Summer snowboarding is like squirty cream in a can: a delicacy that shouldn’t really exist, but once you’ve rammed a whole cap-full in your mouth and run into the streets pretending to have rabies, you’re a lifelong convert.
Of course I’m not talking about late-season riding – those April or even May sessions when a heel edge catch shovels enough slush down your bum crack to build your own full size Xscape replica (only with cleaner snow). And nor do I mean some late-season splitboarding, our new-favourite-sport that’s the missing link between cross-country skiing and Ikea cupboard building. In the wind. At the top of a mountain.
“Few things are as horrific as ragdolling down a freshly-salted summer funpark wearing just a t-shirt and some park gloves”

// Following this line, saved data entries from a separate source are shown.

Relaxed structures: SrTiO3

In SrTiO3, a fraction x of the Sr atoms was replaced by Pb. Every composition used one cell of 10 atoms with 2 of these sites, and the atoms and the lattice relaxed.

SrPbTi2O6 (Fm-3m), unstable to distortion according to a learned potential, relaxed in PBE (VASP):
{"group": "Fm-3m", "cell": {"a": 7.911}, "sites": [["O", "24d", 0, 0.25, 0.25], ["Pb", "4b", 0, 0, 0.5], ["Sr", "4a", 0, 0, 0], ["Ti", "8c", 0.25, 0.25, 0.25]]}

Relaxed structures: PtPd

Films of PtPd with (11-20) faces were cut to different thicknesses. Each has the bulk's composition, and bare surfaces. The in-plane lattice was held at the bulk's, and all atoms relaxed.

The (11-20) surface of PtPd (P-6m2), 4.1 Å film, relaxed in r2SCAN:
6
Lattice="4.691 0 0 0 4.7322 0 0 0 15.7201" pbc="T T F"
Pd 0 2.26 6.54
Pt 2.345 0.888 6.61
Pt 2.345 3.254 7.86
Pd 0 4.645 7.86
Pt 2.345 0.888 9.11
Pd 0 2.26 9.18

The (11-20) surface of PtPd (P-6m2), 4.1 Å film, relaxed in PBEsol:
6
Lattice="4.6315 0 0 0 4.7113 0 0 0 15.7201" pbc="T T F"
Pt 2.316 0.879 6.603
Pd 0 2.256 6.553
Pt 2.316 3.232 7.86
Pd 0 4.631 7.86
Pt 2.316 0.879 9.117
Pd 0 2.256 9.168

The (11-20) surface of PtPd (P-6m2), 6.8 Å film, relaxed in r2SCAN:
10
Lattice="4.691 0 0 0 4.7322 0 0 0 18.4402" pbc="T T F"
Pd 0 2.296 6.531
Pt 2.345 0.873 6.671
Pt 2.345 3.219 7.78
Pd 0 4.668 7.757
Pt 2.345 0.807 9.22
Pd 0 2.319 9.22
Pt 2.345 3.219 10.66
Pd 0 4.668 10.684
Pt 2.345 0.873 11.769
Pd 0 2.296 11.91

The (11-20) surface of PtPd (P-6m2), 6.8 Å film, relaxed in PBEsol:
10
Lattice="4.6315 0 0 0 4.7113 0 0 0 18.4402" pbc="T T F"
Pd 0 2.295 6.554
Pt 2.316 0.859 6.668
Pt 2.316 3.19 7.797
Pd 0 4.663 7.775
Pt 2.316 0.786 9.22
Pd 0 2.328 9.22
Pt 2.316 3.19 10.643
Pd 0 4.663 10.665
Pt 2.316 0.859 11.772
Pd 0 2.295 11.886

The (11-20) surface of PtPd (P-6m2), 9.5 Å film, relaxed in r2SCAN:
14
Lattice="4.691 0 0 0 4.7322 0 0 0 21.1603" pbc="T T F"
Pd 0 2.296 6.502
Pt 2.345 0.882 6.679
Pd 0 4.673 7.684
Pt 2.345 3.227 7.809
Pd 0 2.333 9.203
Pt 2.345 0.798 9.279
Pt 2.345 3.156 10.58
Pd 0 4.705 10.58
Pt 2.345 0.798 11.882
Pd 0 2.333 11.958
Pt 2.345 3.227 13.351
Pd 0 4.673 13.476
Pt 2.345 0.882 14.482
Pd 0 2.296 14.659

The (11-20) surface of PtPd (P-6m2), 9.5 Å film, relaxed in PBEsol:
14
Lattice="4.6315 0 0 0 4.7113 0 0 0 21.1603" pbc="T T F"
Pd 0 2.293 6.54
Pt 2.316 0.864 6.681
Pd 0 4.665 7.731
Pt 2.316 3.198 7.818
Pd 0 2.338 9.215
Pt 2.316 0.786 9.274
Pt 2.316 3.134 10.58
Pd 0 4.7 10.58
Pt 2.316 0.786 11.886
Pd 0 2.338 11.945
Pt 2.316 3.198 13.342
Pd 0 4.665 13.429
Pt 2.316 0.864 14.48
Pd 0 2.293 14.62

The (11-20) surface of PtPd (P-6m2), 12.2 Å film, relaxed in r2SCAN:
18
Lattice="4.691 0 0 0 4.7322 0 0 0 23.8804" pbc="T T F"
Pd 0 2.29 6.447
Pt 2.345 0.918 6.688
Pd 0 4.666 7.622
Pt 2.345 3.251 7.863
Pd 0 2.315 9.137
Pt 2.345 0.811 9.302
Pd 0 4.681 10.515
Pt 2.345 3.166 10.6
Pt 2.345 0.806 11.94
Pd 0 2.317 11.94
Pt 2.345 3.166 13.281
Pd 0 4.681 13.365
Pt 2.345 0.811 14.578
Pd 0 2.315 14.743
Pt 2.345 3.251 16.018
Pd 0 4.666 16.258
Pt 2.345 0.918 17.192
Pd 0 2.29 17.434

The (11-20) surface of PtPd (P-6m2), 12.2 Å film, relaxed in PBEsol:
18
Lattice="4.6315 0 0 0 4.7113 0 0 0 23.8804" pbc="T T F"
Pd 0 2.293 6.519
Pt 2.316 0.887 6.686
Pd 0 4.664 7.714
Pt 2.316 3.212 7.848
Pd 0 2.326 9.189
Pt 2.316 0.792 9.295
Pd 0 4.683 10.549
Pt 2.316 3.14 10.594
Pt 2.316 0.788 11.94
Pd 0 2.332 11.94
Pt 2.316 3.14 13.287
Pd 0 4.683 13.332
Pt 2.316 0.792 14.586
Pd 0 2.326 14.691
Pt 2.316 3.212 16.032
Pd 0 4.664 16.166
Pt 2.316 0.887 17.194
Pd 0 2.293 17.362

No, I’m talking about proper summer snowboarding: between June and August, on a glacier, in a t-shirt. For those who’ve never experienced it, here’s what to expect. You’ll have to get up at the crack of dawn to catch the small window of riding opportunity, and when you get up to the icy kickers and a bulletproof pipe it’ll turn into un-ridable slop with the ripening speed of a pear, on a dashboard, in Mexico. You’ll get burnt to a crisp by a stronger sun than Clint Eastwood in The Good The Bad and the Ugly, and you’ll likely have to buy sun cream that’s more expensive, ounce for ounce, than thoroughbred stallion semen.